The program was to last four hours to accommodate some sharing. But the major time was to be taken by a full-length inspirational movie, “Ignacio de Loyola,” with the Ateneo choir and the ABS-CBN Orchestra conducted by Gerard Salonga doing the musical score live.
Father Tito welcomed the fair-sized audience and gave a short talk, putting in perspective the three periods in Ignacio de Loyola’s life, each period set in a place: first, Pamplona, where he is born to soldierly nobility; second, Montserrat, where he dedicates his life to the Virgin; and, finally, Manresa, where all his struggles climb to a chastening peak and he emerges victorious and spiritually transformed.
It is in that third state that he lives among the poorest of the poor, suffers imprisonment and trial under the Spanish Inquisition, and is finally vindicated, goes off to Paris for studies to prepare him better for his mission, and goes on to found the militant Jesuit order.
Mission in life
An awareness of our own mission in life has long been the center of most of Father Tito’s homilies.
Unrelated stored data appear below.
Machine-learning estimates for possibly hypothetical materials.

compound, space group, case, theory, remark, result
hexagonal MoSi2 (molybdenum disilicide), P6222, In_Si, ML-r²SCAN with HSE06 band edges, further charges may be stable, transition level ε(0/-) measured from the VBM 0.00 eV
rhombohedral Mn3Na3O8, R-3m, "Vac_O^0, O-rich", ML-r2SCAN meta-GGA, -, E_f 0.65 eV
amorphous SiO2/HfO2 with an oxide layer of 50% Ba and 50% Ga, -, -, ML-r2SCAN meta-GGA, a learned potential made the glass; this method failed a lab check; the HfO2 is largely crystalline, shift in threshold voltage -0.747 V
orthorhombic CaCo2F16Mo2, Immm, -, ML-r²SCAN+U and HSE06, -, total (electronic + ionic) dielectric constant 5.89
"Ag0.5K0.5NbO3/SrTi0.5Sn0.5O3 heterojunction, (001) orientation, at the in-plane lattice constant of BaSnO3", -, -, an ML model of a dielectric-dependent hybrid + SOC, this method failed a lab check, band offset CBM(SrSn0.5Ti0.5O3) − CBM(K0.5Ag0.5NbO3) 1.55 eV
La4Mg2Co6Bi2As9, Pnma, -, ML-r²SCAN+rVV10, -, incompressibility 92 GPa
cubic Sr (strontium), Im-3m, Cu in dilute solid solution, ML-r2SCAN meta-GGA, -, solution energy relative to the elemental solute 0.91 eV
amorphous Al53Sr47 oxide, -, -, ML-r2SCAN meta-GGA, a learned potential made the glass, static k value 10.6
Sb(0001)/PdS2 monolayer, -, -, ML-r²SCAN+rVV10 with HSE06 band edges, this method failed a lab check, electron injection barrier 0.47 eV
BeS(110) with a Th3P4(110) overlayer, -, -, ML-r²SCAN+rVV10, this method failed a lab check, work of separation per unit area 0.79 J m-2
amorphous In87Ba13 oxide, -, -, ML-r²SCAN+rVV10, a learned potential made the glass, material density 6.62 g/cm^3
YScO2(O2), Cm, O vacancy, ML-r²SCAN with HSE06 band edges, further charges may be stable, transition level ε(+/0) measured from the VBM 1.39 eV
Ca4TiSn3Ge4O20, P-1, -, ML-HSE06 hybrid DFT, -, estimated band gap E_g 4.77 eV
amorphous Si90Mg10 oxide, -, -, ML-r2SCAN meta-GGA, a learned potential made the glass, estimated gap with tail states 4.81 eV
monoclinic BCoV, P21/c, -, ML-r2SCAN meta-GGA, -, G-modulus 168 GPa
"BiPO4(0001) with a SrSiO3(10-1) overlayer, fit 3", -, -, ML-r²SCAN+rVV10, this method failed a lab check, work of separation per unit area 1.06 J m-2
rhombohedral C6CoLaN6, R3, -, ML-r2SCAN meta-GGA, -, high-frequency dielectric constant ε_∞ 2.64
monoclinic AsCoO6Y2, P21/c, "(0 1 0) surface, from the bulk band edges", ML-HSE06 hybrid DFT, -, E_vac − E_VBM 6.43 eV
Hf2GaAg3, I-42d, (110) surface, ML-r2SCAN meta-GGA, -, surface energy σ 1.45 J m-2
crystalline Mo3TaC4 on amorphous Al2O3 with 2 O/nm² between them, -, -, ML-r2SCAN meta-GGA, a learned potential made the glass, work of separation W_sep without relaxation 2.34 J m-2
Cd(10-10)/ZrS3 monolayer, -, -, ML-r²SCAN+rVV10, -, ideal work of separation (unrelaxed) 0.40 J m-2
ScCu3Al2, P63/mmc, -, ML-r2SCAN meta-GGA, -, estimated band gap E_g 0.00 eV
tetragonal BaCu3NbO5, I4mm, -, ML-r2SCAN meta-GGA, -, incompressibility 79 GPa
orthorhombic Be3MgTe4, C222, -, ML-r2SCAN meta-GGA, -, "isotopically pure average lattice thermal conductivity at 300 K (r2SCAN, BTE) 20.0 W/m·K"
monolayer PdS2 on TiS2, -, -, ML-r²SCAN+rVV10, -, ideal work of separation (unrelaxed) 0.27 J m-2
CsRbY2Se4, P-1, -, "ML-r²SCAN+rVV10, quasi-harmonic to first order", -, r2SCAN-calculated average linear thermal expansivity at T = 300 K 15.1 ×10⁻⁶ K⁻¹
NaGdSi3Ge2Te6S4, P-1, -, ML-r²SCAN+rVV10, -, hole effective mass 1.37 m₀
monoclinic Ga12In3Ru4Ta, P21/m, -, ML-HSE06 hybrid DFT, -, estimated band gap E_g 0.00 eV
La3TaO7(110) with a VB2(10-11) overlayer, -, -, ML-r²SCAN+rVV10, this method failed a lab check, work of separation per unit area 1.10 J m-2
tetragonal InOPr, P4/mbm, -, ML-r2SCAN meta-GGA, -, incompressibility 66 GPa
amorphous Si81Sr12Al7 oxynitride with 5% N, -, -, ML-r2SCAN meta-GGA, a learned potential made the glass, estimated gap with tail states 4.04 eV
triclinic O5S5SnSr2Te2Ti, P-1, temperature: 300, ML-r2SCAN meta-GGA, -, "isotopically pure average lattice thermal conductivity at 300 K (r2SCAN, BTE) 0.99 W/m·K"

It was he who got me thinking of my own. Even a seemingly uneventful life at a late age has a special reason for being. Like everyone else, I have been at it, whether I was aware of it or not, in my daily struggle to be a good and decent person.
Whoever we are and in whatever situation or position we find ourselves, we, all of us, are called to a journey back to our innate goodness, back to our original state as true children of God. It’s all brought me back to my recollection with Father Green: I am writing my own gospel, I’m my own Mark, Matthew, Luke and John; I am myself bearing witness to the existence of Christ in my own life.
Reading the lives of saints, it becomes clear to me that the way to sainthood is full of trials. And yet if we really look at what God asks of each of us, it’s nothing short of what sainthood calls for. But, relax—most of us, unlike the saints, are not expected to attain it in one lifetime. Perhaps after a few reincarnations—if you believe in reincarnation as I do.
Contrite
On Monday I listened to the contrite Arturo Lascañas at the Senate hearing testifying to having been complicit in many murders, for money and for some mistaken cause, with Rodrigo Duterte when he was still mayor of Davao.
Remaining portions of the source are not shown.